The wave of share buybacks by public companies, which took off in the first quarter of 2011 when companies bought back nearly $90 billion shares, is continuing with buybacks through June 3 totaling $263 billion, up from $164 billion by the same date last year.

As of June 28, buybacks were announced by 40 companies including McGraw-Hill, Campbell Soup, Medtronic, Best Buy, Progressive Insurance, Smithfield Foods, General Dynamics and Prudential Financial.

One reason for the increase, according to Legg Mason Capital Management chief investment strategist Michael Mauboussin, is the estimated $1 trillion in cash that companies have on their balance sheets which executives reportedly have been reluctant to invest amid continuing uncertainty about the economy’s prospects.

In theory, Mauboussin said, buybacks are equivalent to dividend payments, but that in practice there are important differences. For one thing, dividends don’t pose timing problems. They are paid out to the holders of shares of a stock.  Buybacks, once announced, aren’t always acted upon at once.

“Besides,” said Mauboussin, “you can’t make generalizations about buybacks, as to whether they are good or bad. In many buybacks the intentions of management may not be pure.” 

An example of this would be when management is paid in options and uses a buyback to increase the value of their options holdings.

So the strategy of automatically buying a stock when a company announces a buyback -- a popular investor move -- may not always pay off. Take Home Depot.

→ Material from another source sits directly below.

Within r2SCAN+rVV10, C₈H₁₈I₄Si₂ in P1̄ is found to have a ⟨q_Bader⟩(Si) of 1.69 e, a ⟨q_Bader⟩(C) of -0.19 e, a ⟨q_Bader⟩(H) of 0.01 e and a ⟨q_Bader⟩(I) of -0.53 e.
Within r2SCAN+U, Cu3ZnFe4O12 in Im-3 is found to have a ⟨q_Bader⟩(Cu) of 1.29 e, a ⟨q_Bader⟩(Zn) of 1.38 e, a ⟨q_Bader⟩(Fe) of 1.97 e and a ⟨q_Bader⟩(O) of -1.09 e.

The home improvement supply company has made several share buybacks over the past few years but its stock has barely moved.

As if that were not complicated enough, this season is seeing a return of a more complex structured buyback strategy, more commonly known as accelerate share buybacks, not seen since the onset of the financial crisis in September 2008.

There were 26 accelerated share buybacks worth a total of $8.5 billion announced in the first five months, suggesting the total for the year will well exceed the 39 completed ($11 billion) in all of 2010.

ASRs can be a better deal for investors, since they assure that the announced buyout will occur, while a regular share buyback can be put on hold and not acted upon by management.